We continue this week in the theme of forgiveness as we move toward the closing portion of our Lenten season. Today we go to the Gospel of Matthew, the sixth chapter, beginning at the 14th verse.
These two verses are direct and, if we sit with them honestly, a little uncomfortable. Because what Jesus is laying out here is that forgiveness is not simply a generous gesture we extend to others out of the goodness of our hearts. It is, at its core, transactional — and not in the way we might first assume.

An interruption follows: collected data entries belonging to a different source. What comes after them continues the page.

Simulation summary

## trigonal InGa3Te4 in P3m1, no. 156
SevenNet-l3i5+D3(BJ) (machine-learned potential) results
Hill shear modulus: 11.45 GPa
E_VRH: 30.29 GPa
C11: 58.52 GPa
C12: 28.52 GPa
C13: 15.37 GPa
C33: 34.50 GPa

## hexagonal La2Ni8GaCu in P-6m2, no. 187
MACE-MPA-0 (machine-learned potential) results
Hill shear modulus: 54.10 GPa
E_VRH: 141.9 GPa
C11: 188.2 GPa
C12: 95.59 GPa
C13: 83.03 GPa
C33: 232.9 GPa

## cubic CoTi in Pm-3m, no. 221, on the lattice of CoFe
EAM (force field) results
Hill shear modulus: 88.15 GPa
E_VRH: 243.9 GPa
C11: 382.5 GPa
C12: 332.0 GPa
C44: 189.4 GPa
Poisson's ratio (Voigt–Reuss–Hill average): 0.384
experiment: unstrained CoTi (Pm-3m): shear modulus 54 GPa, Young's modulus 143 GPa, C11 203 GPa (rectangular parallelepiped resonance), C12 129 GPa (rectangular parallelepiped resonance), C44 68 GPa (rectangular parallelepiped resonance)

## monoclinic TiCo2PtSi4 in Pm, no. 6
PET-OMat-S (machine-learned potential) results
Hill shear modulus: 57.04 GPa
E_VRH: 152.6 GPa

## trigonal CuZnO2 in P3m1, no. 156
SevenNet-0 (machine-learned potential) results
Hill shear modulus: 24.15 GPa
E_VRH: 68.06 GPa
C11: 165.4 GPa
C12: 122.0 GPa
C13: 97.38 GPa
C33: 164.7 GPa

## orthorhombic Fe4Ni in Fmmm, no. 69
MACE-MPA-0 (machine-learned potential) results
Hill shear modulus: 73.69 GPa
E_VRH: 196.2 GPa

## L12 LaSn3 in Pm-3m
PET-MAD-S 1.6 (machine-learned potential) results
Hill shear modulus: 20.60 GPa
E_VRH: 54.06 GPa
C11: 68.63 GPa
C12: 37.48 GPa
C44: 24.85 GPa
Poisson's ratio (Voigt–Reuss–Hill average): 0.312
experiment: Young's modulus 64 GPa (nanoindentation), C11 70.5 GPa (295 K, inelastic neutron scattering), C12 42 GPa (295 K, inelastic neutron scattering), C44 33.5 GPa (295 K, inelastic neutron scattering)

## orthorhombic ZrTaSi2 in Pmc2_1, no. 26
PET-OMAD-S (machine-learned potential) results
Hill shear modulus: 98.45 GPa
E_VRH: 245.8 GPa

Simulation summary

At the TPSS level, a two-dimensional structure of monoclinic Br6 Mg2 Sn1 [#12] (2 layers) shows an electron affinity of 3.42 eV.

At the rVV10 level, an arsenic-for-selenium substitution in orthorhombic Mo3 Se2 Te6 W1 [#44] (1 in 4) shows a calculated widest gap near the Fermi level of 0.425 eV and a calculated gap between filled and empty levels of 0.000 eV.

At the vdW-DF-cx level, the monoclinic O5 Ta1 V1(010) surface [#11] (5.6 Å film) shows an ionization energy of 6.72 eV.

According to PBE, a neutral vacancy on the scandium sublattice (next to 3 Se and 3 Te) in a sheet of Bi1 S1 Sc3 Se2 Te3 (20-atom cell, from the pure elements) (remark: doubtful: the cell, or its vacuum, may be too small for this result) has a defect formation energy of 3.97 eV.

At the SevenNet-0+D3(BJ) (machine-learned potential) level, a tin-for-gallium substitution (next to 1 Ga and 3 Se) in rhombohedral ordered GaTe₀.₅Se₀.₅ [#160] (1 in 14) shows a substitution energy of 0.30 eV.

At the mBJ level, PbScAlSnO6 [R3] shows a hole mass (harmonic mean over directions) of 2.109 m_e.

Experimentally, undoped Pb1 Se1 (cubic, Fm-3m) has a band gap of 0.27 eV (300 K). According to HSE06@PBE, a tellurium-for-selenium substitution in orthorhombic Pb1 Se1 [#63] (1 in 12) has a calculated widest gap near the Fermi level of 1.142 eV and a calculated gap between filled and empty levels of 1.142 eV.

According to PET-MAD-S 1.6 (machine-learned potential), a selenium-for-phosphorus substitution in rhombohedral Al1 Ga1 P1 Sb1 [#160] (1 in 7) has a substitution energy of -0.14 eV.

In the lab, Ba1 Mn2 Sb2 (I4/mmm) shows an ordered moment of 3.83 μB (for Mn, at 6 K, by neutron diffraction, on a single crystal). According to PBEsol, tetragonal Ba1 Mn2 Sb2 [#139] (remark: not the ground state) has a density of states within about 0.4 eV of the Fermi level of 0.876 states/eV per atom, a spin polarisation near the Fermi level of -32.90 % and a largest spin moment on one atom of 3.381 μB.

At the r²SCAN+D3(BJ) level, a two-dimensional structure of monoclinic Pt1 S4 Se2 Sn2 [#12] (2 layers) shows a calculated smallest direct gap of 1.584 eV.

At the LDA level, a two-dimensional structure of m-GaTe (2 layers) shows an electron affinity of 3.77 eV.

According to PW91, Cs2S3 [Cmc21] (remark: doubtful: it includes the strain energy of another functional's geometry) has an energy of formation of -0.84 eV/atom.

According to PET-OMat-S (machine-learned potential), the monoclinic Ge1 N4 Si2(010) surface [#11] (6.0 Å film) has a surface energy of 2.33 J/m2.

At the PBE level, the rock-salt AlAs(001) surface [#225] (10.6 Å film) shows a work function of 4.75 eV.

At the PBEsol level, a tungsten-for-niobium substitution (site 1 of 2) in monoclinic ordered Ta₀.₅Nb₀.₅Si₂ [#3] (1 in 6) shows a lattice constant a of 4.750 Å, a lattice constant b of 8.242 Å, a lattice constant c of 6.553 Å, a mean distance from the doped site to its 10 nearest neighbours of 2.672 Å and a change in volume per atom of -0.632 %.

According to r2SCAN, the rock-salt AlN(001) surface (6.1 Å film) (remark: doubtful: it includes the strain energy of another functional's geometry) has a surface energy of 1.60 J/m2.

Formula	Symmetry	Case	Method	Remark	Result	measured
Rb2CuBr3Cl	No. 38	-	MS-B86bl	not the ground state	maximum spin magnetic moment on a single atom 0.489 μ_B	-
Sn7PbO12	No. 1	-	DFT-PBEsol	doubtful	static dielectric constant 23	-
PbHg2ZnTe4	No. 115	-	PET-OMat-S (machine-learned potential)	-	volume 38 A^3/atom	-
thortveitite (Sc2Si2O7)	-	ε_[001] = +0.5%, uniaxial	DFT-r2SCAN	-	static dielectric constant 10	-
VTaC2	No. 166	-	DFT-HSE06	-	theoretical energy gap 0.0 eV	-
Mg2GeO4	No. 227	-	r2SCAN+D3(BJ)-ATM	-	volume 10 A^3/atom	volume = 10.01 Å³/atom (diffraction)
SnGe3Si6	No. 160	-	GFN1-xTB (tight binding)	-	isotropic shear modulus μ (Hill approximation) 30.62 GPa; Hill-averaged Young's modulus 80.74 GPa; C11 112.6 GPa; C12 59.27 GPa; C13 45.45 GPa; C33 143.1 GPa	-
SrGa2	No. 194	-	DFT-HSE06	-	volume 24 A^3/atom	-
Ga2Al2P3As	P3m1	-	DFT-PBEsol	doubtful	static dielectric constant 12	-
RbCdCl3	No. 194	(10-10) in-plane biaxial strain of -1.5%	PET-OMat-S (machine-learned potential)	-	lowest Γ-point phonon frequency excluding acoustic modes (imaginary reported as negative) -28.12 cm⁻¹	-
TaNiGa	No. 107	-	DFT-PBEsol	-	volume 14 A^3/atom	-
Ca2ScRuO6	No. 225	-	HSEsol	not the ground state; without LO-TO splitting	highest Γ-point phonon frequency 916 cm⁻¹	-
HfNb2S6	P-31m	-	DFT (LDA)	-	N(E) within ~0.2 eV of EF 0.472 states/eV per atom	-
KGeO6I	No. 149	-	DFT-HSE06	-	E_form -1.1 eV/atom	-
Nb4Au	C2/m	-	MACE-MPA-0 (machine-learned potential)	-	bulk modulus K 202 GPa	-
In2B3As3Sb2	No. 44	P = 16 GPa	DFT-r2SCAN	-	N(E) within ~0.2 eV of EF 0.334 states/eV per atom	-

We tend to think of forgiveness as something we are giving away. An act of grace that originates with us and flows outward toward the person who wronged us. But what this passage reveals is something far more humbling. Our ability — and our willingness — to forgive actually speaks to our own awareness of how much we ourselves are in need of it. Every day, in every space we move through, there is some moment where we have fallen short, where we have grieved the heart of God, where we have transgressed in ways large or small. We are always, in some sense, in a posture of need before the Father.
And if that is true — if we are continuously returning to God in need of His forgiveness — then the question Jesus is really asking is this: How can you request from the Father a continuous state of forgiveness and yet find yourself unwilling to extend that same grace to your brother or your sister?
That is the tension Matthew 6 is holding up for us. This chapter covers giving to the needy, fasting, where we store our treasure — and woven through all of it is this question of how we are to operate with one another. Even what we call the Lord’s Prayer — which is more accurately a model prayer, since the Lord Himself has no need of forgiveness — carries this same thread. Forgive us our trespasses, as we forgive those who trespass against us. The two are linked. Our posture toward others and God’s posture toward us are not separate conversations.
So as you continue through this week, I want to encourage a spirit of transparency within yourself. Acknowledge the places where you have fallen short. Stay in a posture of grace — because the grace you receive from the Father is the very grace you are called to pass on. That is what forgiveness is really about. Not superiority. Not scorekeeping. But an honest reckoning with our own need, and a willingness to let that need make us more gracious toward others.
I pray this blesses you, motivates you, and does something transformative in you today. Have an incredible Tuesday.